== What you are asked to do ==
The listing below contains a span that opens with the line containing "The outermost plane" and closes with the line containing "Cd 2.992 3.466 9.077". Return that span exactly.

== Supplied material ==
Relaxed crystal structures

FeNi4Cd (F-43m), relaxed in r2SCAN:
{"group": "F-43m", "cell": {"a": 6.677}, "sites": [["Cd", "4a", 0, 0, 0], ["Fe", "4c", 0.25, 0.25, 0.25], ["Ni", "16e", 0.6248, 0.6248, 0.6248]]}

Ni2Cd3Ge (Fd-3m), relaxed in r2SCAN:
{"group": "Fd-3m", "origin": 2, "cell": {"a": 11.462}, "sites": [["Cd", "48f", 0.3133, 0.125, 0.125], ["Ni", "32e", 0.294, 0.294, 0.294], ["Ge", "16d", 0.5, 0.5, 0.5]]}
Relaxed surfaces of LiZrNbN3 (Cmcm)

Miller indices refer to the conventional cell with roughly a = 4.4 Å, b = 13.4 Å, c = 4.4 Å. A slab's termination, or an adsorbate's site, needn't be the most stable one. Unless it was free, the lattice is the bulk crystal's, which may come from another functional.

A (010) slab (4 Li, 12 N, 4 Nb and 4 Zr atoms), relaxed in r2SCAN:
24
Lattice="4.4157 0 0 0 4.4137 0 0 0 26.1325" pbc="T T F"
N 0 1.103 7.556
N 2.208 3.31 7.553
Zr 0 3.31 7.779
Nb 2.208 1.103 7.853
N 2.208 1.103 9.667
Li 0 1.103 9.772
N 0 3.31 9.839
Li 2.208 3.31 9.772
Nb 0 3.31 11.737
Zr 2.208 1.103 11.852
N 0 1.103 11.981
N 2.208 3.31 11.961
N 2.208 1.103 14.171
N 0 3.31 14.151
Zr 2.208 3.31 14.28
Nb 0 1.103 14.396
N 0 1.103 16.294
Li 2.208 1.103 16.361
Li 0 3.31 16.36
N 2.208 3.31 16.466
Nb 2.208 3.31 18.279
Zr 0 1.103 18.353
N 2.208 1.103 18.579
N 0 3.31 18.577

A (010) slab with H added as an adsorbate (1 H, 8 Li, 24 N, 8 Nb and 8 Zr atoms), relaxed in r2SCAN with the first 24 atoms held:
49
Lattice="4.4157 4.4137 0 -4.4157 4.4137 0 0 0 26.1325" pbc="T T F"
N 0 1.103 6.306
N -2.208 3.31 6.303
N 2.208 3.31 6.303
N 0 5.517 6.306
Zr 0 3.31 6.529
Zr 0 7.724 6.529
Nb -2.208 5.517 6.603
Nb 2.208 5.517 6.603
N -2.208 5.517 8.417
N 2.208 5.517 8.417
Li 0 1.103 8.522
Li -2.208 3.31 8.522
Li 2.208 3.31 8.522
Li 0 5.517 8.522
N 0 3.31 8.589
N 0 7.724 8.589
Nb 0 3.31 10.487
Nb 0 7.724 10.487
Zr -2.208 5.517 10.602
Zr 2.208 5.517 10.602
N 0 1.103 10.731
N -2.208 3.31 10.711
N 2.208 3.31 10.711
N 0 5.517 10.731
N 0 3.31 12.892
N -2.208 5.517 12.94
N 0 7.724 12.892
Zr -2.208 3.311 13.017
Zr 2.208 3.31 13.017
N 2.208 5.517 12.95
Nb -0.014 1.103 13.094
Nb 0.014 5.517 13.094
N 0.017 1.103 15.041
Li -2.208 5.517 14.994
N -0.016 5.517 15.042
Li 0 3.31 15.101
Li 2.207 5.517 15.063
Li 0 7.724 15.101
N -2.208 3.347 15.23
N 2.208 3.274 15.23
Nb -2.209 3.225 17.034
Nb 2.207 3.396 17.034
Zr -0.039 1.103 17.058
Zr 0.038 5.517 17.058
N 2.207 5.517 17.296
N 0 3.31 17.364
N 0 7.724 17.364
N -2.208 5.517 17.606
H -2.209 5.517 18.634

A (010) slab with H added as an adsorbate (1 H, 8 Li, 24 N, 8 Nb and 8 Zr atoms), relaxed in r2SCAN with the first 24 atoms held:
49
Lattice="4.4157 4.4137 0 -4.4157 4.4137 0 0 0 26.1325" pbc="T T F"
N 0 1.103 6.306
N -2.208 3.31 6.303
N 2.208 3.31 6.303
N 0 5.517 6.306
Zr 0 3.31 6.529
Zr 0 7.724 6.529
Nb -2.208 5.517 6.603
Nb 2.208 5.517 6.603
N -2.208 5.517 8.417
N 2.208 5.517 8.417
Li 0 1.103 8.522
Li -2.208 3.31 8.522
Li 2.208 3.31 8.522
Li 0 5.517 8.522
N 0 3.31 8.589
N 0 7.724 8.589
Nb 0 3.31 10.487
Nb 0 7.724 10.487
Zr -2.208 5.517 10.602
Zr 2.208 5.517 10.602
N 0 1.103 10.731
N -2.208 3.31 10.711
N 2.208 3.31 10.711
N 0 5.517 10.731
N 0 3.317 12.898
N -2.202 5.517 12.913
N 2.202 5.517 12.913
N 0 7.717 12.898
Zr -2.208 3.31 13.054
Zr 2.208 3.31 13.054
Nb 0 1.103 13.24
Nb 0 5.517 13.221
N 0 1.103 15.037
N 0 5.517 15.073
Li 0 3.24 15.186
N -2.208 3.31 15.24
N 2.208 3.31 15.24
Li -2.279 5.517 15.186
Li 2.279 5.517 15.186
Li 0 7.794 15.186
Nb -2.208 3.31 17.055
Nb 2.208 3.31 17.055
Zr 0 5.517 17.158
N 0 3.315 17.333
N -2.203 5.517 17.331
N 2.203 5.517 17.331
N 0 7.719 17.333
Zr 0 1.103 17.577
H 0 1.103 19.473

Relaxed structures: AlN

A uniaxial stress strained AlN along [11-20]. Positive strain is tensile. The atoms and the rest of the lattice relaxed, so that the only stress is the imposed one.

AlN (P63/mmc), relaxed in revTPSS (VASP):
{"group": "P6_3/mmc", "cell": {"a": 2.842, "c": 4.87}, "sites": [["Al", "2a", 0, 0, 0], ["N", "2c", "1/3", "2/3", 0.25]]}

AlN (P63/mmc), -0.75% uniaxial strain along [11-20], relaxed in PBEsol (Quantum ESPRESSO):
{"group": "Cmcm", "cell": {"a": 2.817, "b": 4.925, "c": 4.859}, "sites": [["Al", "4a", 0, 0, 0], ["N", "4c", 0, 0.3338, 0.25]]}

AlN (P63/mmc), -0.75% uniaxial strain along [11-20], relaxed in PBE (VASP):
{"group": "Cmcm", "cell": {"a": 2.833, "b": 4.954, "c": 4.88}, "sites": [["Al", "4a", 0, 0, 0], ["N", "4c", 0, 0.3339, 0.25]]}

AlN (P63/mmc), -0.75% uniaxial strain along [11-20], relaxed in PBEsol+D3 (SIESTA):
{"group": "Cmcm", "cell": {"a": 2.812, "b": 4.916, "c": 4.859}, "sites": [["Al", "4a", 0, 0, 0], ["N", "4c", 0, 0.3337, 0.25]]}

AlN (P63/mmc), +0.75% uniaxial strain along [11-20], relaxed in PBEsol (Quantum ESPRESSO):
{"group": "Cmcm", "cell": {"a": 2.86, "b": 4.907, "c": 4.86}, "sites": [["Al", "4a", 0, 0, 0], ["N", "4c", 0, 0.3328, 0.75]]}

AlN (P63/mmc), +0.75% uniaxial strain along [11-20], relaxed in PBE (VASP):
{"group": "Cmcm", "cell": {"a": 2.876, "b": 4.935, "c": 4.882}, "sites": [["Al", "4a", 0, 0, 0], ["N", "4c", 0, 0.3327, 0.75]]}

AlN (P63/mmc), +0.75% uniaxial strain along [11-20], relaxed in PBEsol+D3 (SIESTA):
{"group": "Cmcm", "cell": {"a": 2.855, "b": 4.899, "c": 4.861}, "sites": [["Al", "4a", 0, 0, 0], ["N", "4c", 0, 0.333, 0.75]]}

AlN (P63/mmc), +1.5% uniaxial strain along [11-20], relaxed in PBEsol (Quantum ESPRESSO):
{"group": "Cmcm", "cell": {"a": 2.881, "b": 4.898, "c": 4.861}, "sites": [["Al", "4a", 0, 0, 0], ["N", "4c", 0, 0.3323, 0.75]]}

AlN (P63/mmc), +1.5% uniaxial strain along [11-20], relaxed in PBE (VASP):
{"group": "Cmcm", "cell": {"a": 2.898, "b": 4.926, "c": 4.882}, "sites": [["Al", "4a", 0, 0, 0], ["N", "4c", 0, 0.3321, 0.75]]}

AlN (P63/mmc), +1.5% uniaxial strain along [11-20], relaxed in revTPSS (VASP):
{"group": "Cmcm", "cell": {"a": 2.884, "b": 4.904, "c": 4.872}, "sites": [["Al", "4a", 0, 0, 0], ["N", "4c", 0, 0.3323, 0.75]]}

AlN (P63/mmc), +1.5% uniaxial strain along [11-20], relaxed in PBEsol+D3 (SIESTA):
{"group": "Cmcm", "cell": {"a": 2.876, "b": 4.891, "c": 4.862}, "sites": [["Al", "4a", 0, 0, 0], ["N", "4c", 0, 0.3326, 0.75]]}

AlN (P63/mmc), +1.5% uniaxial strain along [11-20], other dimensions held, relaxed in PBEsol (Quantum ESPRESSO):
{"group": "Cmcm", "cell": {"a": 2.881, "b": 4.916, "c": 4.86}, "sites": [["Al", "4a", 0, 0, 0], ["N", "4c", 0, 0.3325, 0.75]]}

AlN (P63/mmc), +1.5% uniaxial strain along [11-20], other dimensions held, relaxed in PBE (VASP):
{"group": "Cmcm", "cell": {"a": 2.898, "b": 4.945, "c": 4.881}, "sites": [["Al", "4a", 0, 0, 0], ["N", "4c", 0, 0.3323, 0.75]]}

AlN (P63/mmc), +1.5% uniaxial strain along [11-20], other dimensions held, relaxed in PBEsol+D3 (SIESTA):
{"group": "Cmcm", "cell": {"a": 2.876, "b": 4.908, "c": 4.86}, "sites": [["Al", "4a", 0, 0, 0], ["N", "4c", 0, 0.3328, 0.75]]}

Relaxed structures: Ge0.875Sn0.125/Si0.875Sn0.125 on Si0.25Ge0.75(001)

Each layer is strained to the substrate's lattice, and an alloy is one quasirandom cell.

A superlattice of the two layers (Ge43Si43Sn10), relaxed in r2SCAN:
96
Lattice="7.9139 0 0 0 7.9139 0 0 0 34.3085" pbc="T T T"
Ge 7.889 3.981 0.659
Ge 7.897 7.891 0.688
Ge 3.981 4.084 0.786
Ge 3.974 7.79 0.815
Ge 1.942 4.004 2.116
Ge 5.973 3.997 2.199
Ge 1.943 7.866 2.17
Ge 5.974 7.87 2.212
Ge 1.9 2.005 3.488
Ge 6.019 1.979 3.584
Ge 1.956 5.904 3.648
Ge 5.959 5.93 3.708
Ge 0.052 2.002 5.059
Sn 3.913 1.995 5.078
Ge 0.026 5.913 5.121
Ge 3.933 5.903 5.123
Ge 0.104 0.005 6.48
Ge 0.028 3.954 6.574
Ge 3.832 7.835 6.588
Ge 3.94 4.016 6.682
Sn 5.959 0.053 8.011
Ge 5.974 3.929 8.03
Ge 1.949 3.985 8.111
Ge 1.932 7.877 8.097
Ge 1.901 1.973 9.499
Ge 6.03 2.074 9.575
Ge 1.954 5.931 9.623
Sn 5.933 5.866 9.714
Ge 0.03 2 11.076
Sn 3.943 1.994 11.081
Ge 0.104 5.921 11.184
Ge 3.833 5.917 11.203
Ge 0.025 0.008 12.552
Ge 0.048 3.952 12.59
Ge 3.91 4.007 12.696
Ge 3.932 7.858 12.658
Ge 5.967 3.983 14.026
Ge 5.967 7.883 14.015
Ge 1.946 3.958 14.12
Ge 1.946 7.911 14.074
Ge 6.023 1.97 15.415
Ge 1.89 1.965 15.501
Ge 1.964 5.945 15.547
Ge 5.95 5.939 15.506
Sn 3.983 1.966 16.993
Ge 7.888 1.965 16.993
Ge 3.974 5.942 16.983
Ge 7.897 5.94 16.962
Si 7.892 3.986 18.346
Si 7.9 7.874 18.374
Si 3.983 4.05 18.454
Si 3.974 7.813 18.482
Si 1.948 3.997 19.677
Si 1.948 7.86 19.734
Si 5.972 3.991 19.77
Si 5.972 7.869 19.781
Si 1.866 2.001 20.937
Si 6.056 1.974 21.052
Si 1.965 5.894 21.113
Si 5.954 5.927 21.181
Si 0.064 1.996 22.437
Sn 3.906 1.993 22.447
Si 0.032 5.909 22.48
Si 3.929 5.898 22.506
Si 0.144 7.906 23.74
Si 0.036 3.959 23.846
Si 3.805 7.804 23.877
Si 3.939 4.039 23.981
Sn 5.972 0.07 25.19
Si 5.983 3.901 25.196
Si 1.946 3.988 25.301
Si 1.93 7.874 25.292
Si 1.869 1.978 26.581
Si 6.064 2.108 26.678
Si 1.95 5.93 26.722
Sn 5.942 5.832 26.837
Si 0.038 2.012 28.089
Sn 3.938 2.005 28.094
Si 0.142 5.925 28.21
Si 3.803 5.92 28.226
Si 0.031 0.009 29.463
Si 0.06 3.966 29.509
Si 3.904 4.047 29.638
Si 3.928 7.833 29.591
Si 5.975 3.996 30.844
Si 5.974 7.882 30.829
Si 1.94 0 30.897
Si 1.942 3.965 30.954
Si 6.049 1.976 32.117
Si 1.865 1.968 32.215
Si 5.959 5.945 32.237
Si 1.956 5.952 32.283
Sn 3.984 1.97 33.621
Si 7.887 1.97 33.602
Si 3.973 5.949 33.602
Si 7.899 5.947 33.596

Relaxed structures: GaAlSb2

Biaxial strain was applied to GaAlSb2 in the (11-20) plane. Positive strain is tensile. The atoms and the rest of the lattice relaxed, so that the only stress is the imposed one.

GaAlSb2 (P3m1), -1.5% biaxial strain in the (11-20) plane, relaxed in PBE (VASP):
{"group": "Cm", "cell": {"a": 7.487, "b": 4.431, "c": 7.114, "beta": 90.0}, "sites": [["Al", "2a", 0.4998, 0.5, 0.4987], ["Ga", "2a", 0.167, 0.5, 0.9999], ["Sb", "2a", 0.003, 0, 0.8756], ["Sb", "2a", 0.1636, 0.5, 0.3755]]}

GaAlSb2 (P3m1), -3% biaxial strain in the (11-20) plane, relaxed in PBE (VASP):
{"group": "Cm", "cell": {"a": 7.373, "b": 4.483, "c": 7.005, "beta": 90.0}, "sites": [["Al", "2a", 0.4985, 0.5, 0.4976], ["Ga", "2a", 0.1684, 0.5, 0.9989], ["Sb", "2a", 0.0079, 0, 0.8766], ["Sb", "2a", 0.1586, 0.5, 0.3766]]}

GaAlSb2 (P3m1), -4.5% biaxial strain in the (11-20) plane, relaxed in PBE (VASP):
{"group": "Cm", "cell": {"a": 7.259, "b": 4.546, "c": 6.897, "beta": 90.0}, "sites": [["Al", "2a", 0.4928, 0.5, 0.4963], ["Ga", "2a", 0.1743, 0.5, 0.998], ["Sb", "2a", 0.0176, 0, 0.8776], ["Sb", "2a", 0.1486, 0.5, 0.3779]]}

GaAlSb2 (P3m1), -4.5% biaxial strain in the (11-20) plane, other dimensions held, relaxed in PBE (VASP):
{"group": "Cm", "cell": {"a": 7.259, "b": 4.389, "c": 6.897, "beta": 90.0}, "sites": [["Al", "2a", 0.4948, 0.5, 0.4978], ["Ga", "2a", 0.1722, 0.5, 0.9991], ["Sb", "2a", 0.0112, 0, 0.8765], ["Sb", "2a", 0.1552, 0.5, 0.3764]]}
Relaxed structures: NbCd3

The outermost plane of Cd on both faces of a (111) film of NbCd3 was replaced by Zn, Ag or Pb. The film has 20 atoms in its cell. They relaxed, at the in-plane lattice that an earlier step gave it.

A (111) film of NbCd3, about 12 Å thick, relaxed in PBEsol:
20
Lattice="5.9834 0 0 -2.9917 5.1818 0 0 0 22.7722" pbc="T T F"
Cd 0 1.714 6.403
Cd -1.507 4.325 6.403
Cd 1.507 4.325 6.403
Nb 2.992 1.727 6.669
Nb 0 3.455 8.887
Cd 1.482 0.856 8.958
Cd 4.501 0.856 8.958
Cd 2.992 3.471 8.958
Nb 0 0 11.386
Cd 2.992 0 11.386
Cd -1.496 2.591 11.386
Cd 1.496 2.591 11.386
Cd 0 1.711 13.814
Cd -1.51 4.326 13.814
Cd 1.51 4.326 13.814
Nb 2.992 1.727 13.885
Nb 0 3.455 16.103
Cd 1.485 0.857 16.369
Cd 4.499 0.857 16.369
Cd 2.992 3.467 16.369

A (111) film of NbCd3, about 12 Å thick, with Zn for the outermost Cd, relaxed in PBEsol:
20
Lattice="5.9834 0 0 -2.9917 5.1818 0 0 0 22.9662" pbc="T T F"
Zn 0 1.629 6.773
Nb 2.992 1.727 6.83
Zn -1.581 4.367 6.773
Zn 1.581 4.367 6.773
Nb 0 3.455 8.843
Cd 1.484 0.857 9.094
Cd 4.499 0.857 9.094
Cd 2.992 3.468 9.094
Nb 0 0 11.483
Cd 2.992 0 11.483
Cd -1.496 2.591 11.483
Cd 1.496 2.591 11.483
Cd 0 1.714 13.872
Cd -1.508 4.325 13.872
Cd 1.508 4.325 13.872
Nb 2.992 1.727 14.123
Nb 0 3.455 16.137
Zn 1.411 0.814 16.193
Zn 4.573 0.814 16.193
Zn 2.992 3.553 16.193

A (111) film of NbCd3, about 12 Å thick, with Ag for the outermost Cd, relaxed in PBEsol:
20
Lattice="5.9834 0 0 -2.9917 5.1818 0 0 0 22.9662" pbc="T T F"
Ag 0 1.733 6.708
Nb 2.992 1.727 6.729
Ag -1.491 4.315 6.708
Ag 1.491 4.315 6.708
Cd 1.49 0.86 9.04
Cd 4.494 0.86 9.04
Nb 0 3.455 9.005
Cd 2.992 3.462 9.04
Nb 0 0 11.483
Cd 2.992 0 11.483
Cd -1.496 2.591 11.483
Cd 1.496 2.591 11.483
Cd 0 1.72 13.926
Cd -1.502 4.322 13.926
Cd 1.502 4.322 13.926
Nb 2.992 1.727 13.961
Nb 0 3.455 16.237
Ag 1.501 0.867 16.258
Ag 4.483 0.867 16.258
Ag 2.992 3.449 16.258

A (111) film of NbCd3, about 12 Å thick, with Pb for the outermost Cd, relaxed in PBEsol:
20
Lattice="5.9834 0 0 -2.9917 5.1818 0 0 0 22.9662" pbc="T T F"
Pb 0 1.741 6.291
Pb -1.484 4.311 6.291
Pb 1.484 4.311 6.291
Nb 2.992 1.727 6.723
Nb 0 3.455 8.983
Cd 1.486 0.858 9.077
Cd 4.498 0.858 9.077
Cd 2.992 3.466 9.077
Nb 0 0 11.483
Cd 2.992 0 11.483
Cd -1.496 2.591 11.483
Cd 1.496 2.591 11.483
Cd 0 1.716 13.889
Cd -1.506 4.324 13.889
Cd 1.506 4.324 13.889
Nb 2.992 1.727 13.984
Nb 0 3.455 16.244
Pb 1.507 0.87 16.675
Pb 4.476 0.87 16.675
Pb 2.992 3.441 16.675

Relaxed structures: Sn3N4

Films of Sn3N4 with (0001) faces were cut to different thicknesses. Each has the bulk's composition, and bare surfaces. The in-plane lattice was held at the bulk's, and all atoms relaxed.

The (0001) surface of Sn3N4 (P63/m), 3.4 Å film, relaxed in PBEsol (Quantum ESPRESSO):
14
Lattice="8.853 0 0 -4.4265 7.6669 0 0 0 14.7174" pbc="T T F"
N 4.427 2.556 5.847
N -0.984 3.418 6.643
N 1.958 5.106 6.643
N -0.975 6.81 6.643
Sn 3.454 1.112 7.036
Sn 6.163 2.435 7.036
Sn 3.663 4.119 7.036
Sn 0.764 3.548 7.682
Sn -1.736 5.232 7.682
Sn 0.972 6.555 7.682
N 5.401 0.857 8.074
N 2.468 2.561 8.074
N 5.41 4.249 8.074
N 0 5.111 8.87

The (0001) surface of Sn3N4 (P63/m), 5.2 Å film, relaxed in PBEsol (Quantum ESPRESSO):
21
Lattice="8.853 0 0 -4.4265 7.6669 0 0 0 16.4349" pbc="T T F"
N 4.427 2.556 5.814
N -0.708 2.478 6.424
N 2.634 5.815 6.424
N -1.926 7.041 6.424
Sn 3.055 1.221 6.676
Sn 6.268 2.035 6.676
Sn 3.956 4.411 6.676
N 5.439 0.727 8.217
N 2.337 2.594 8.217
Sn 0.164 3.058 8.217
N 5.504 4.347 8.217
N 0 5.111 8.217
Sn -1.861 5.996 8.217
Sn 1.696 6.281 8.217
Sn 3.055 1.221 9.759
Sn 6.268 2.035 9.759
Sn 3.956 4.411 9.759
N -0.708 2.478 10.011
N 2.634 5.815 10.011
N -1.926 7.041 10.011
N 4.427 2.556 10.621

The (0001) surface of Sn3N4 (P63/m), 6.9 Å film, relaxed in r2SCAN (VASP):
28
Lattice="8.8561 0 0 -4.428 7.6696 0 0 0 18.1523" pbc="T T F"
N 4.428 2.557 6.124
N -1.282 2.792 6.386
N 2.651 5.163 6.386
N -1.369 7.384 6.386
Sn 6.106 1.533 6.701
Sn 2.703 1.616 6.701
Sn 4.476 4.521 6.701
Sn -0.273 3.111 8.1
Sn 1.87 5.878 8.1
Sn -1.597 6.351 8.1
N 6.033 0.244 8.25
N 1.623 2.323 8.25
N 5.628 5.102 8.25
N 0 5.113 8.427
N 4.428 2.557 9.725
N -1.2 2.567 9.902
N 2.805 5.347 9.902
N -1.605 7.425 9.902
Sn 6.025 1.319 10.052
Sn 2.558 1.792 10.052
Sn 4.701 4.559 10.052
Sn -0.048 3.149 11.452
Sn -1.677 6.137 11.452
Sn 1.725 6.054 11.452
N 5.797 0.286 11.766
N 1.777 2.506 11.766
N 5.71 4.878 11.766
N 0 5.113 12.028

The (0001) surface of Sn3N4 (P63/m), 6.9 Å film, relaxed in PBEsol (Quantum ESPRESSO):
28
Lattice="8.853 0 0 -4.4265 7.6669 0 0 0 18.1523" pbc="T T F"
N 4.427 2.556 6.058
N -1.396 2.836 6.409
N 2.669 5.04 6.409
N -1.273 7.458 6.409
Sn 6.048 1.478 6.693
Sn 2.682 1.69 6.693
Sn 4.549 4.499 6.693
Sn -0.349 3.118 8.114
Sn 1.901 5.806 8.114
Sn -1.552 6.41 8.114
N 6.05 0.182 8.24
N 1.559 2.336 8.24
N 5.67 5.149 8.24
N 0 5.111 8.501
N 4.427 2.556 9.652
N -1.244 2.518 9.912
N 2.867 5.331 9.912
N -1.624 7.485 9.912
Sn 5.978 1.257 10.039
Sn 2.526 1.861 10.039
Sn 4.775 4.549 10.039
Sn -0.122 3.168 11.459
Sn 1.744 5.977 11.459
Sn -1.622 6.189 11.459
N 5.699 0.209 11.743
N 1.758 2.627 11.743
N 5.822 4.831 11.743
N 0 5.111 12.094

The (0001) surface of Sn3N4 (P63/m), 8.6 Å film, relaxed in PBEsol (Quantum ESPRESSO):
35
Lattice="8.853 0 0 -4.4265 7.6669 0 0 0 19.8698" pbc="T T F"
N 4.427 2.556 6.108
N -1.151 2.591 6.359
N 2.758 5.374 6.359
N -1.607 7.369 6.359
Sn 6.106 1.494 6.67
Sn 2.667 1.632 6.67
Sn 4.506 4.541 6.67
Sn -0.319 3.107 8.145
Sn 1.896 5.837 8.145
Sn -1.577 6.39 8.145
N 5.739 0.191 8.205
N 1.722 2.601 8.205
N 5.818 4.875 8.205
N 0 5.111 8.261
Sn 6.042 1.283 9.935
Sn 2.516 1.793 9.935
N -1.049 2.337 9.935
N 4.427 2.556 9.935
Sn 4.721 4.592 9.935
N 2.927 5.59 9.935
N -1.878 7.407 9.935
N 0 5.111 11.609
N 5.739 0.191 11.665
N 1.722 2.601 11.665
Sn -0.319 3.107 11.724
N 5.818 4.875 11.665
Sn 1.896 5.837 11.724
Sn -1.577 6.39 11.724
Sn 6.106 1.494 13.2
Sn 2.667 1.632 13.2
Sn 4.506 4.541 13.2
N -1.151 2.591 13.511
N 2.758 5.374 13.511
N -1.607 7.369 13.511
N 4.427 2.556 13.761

== Response to the exercise ==
The outermost plane of Cd on both faces of a (111) film of NbCd3 was replaced by Zn, Ag or Pb. The film has 20 atoms in its cell. They relaxed, at the in-plane lattice that an earlier step gave it.

A (111) film of NbCd3, about 12 Å thick, relaxed in PBEsol:
20
Lattice="5.9834 0 0 -2.9917 5.1818 0 0 0 22.7722" pbc="T T F"
Cd 0 1.714 6.403
Cd -1.507 4.325 6.403
Cd 1.507 4.325 6.403
Nb 2.992 1.727 6.669
Nb 0 3.455 8.887
Cd 1.482 0.856 8.958
Cd 4.501 0.856 8.958
Cd 2.992 3.471 8.958
Nb 0 0 11.386
Cd 2.992 0 11.386
Cd -1.496 2.591 11.386
Cd 1.496 2.591 11.386
Cd 0 1.711 13.814
Cd -1.51 4.326 13.814
Cd 1.51 4.326 13.814
Nb 2.992 1.727 13.885
Nb 0 3.455 16.103
Cd 1.485 0.857 16.369
Cd 4.499 0.857 16.369
Cd 2.992 3.467 16.369

A (111) film of NbCd3, about 12 Å thick, with Zn for the outermost Cd, relaxed in PBEsol:
20
Lattice="5.9834 0 0 -2.9917 5.1818 0 0 0 22.9662" pbc="T T F"
Zn 0 1.629 6.773
Nb 2.992 1.727 6.83
Zn -1.581 4.367 6.773
Zn 1.581 4.367 6.773
Nb 0 3.455 8.843
Cd 1.484 0.857 9.094
Cd 4.499 0.857 9.094
Cd 2.992 3.468 9.094
Nb 0 0 11.483
Cd 2.992 0 11.483
Cd -1.496 2.591 11.483
Cd 1.496 2.591 11.483
Cd 0 1.714 13.872
Cd -1.508 4.325 13.872
Cd 1.508 4.325 13.872
Nb 2.992 1.727 14.123
Nb 0 3.455 16.137
Zn 1.411 0.814 16.193
Zn 4.573 0.814 16.193
Zn 2.992 3.553 16.193

A (111) film of NbCd3, about 12 Å thick, with Ag for the outermost Cd, relaxed in PBEsol:
20
Lattice="5.9834 0 0 -2.9917 5.1818 0 0 0 22.9662" pbc="T T F"
Ag 0 1.733 6.708
Nb 2.992 1.727 6.729
Ag -1.491 4.315 6.708
Ag 1.491 4.315 6.708
Cd 1.49 0.86 9.04
Cd 4.494 0.86 9.04
Nb 0 3.455 9.005
Cd 2.992 3.462 9.04
Nb 0 0 11.483
Cd 2.992 0 11.483
Cd -1.496 2.591 11.483
Cd 1.496 2.591 11.483
Cd 0 1.72 13.926
Cd -1.502 4.322 13.926
Cd 1.502 4.322 13.926
Nb 2.992 1.727 13.961
Nb 0 3.455 16.237
Ag 1.501 0.867 16.258
Ag 4.483 0.867 16.258
Ag 2.992 3.449 16.258

A (111) film of NbCd3, about 12 Å thick, with Pb for the outermost Cd, relaxed in PBEsol:
20
Lattice="5.9834 0 0 -2.9917 5.1818 0 0 0 22.9662" pbc="T T F"
Pb 0 1.741 6.291
Pb -1.484 4.311 6.291
Pb 1.484 4.311 6.291
Nb 2.992 1.727 6.723
Nb 0 3.455 8.983
Cd 1.486 0.858 9.077
Cd 4.498 0.858 9.077
Cd 2.992 3.466 9.077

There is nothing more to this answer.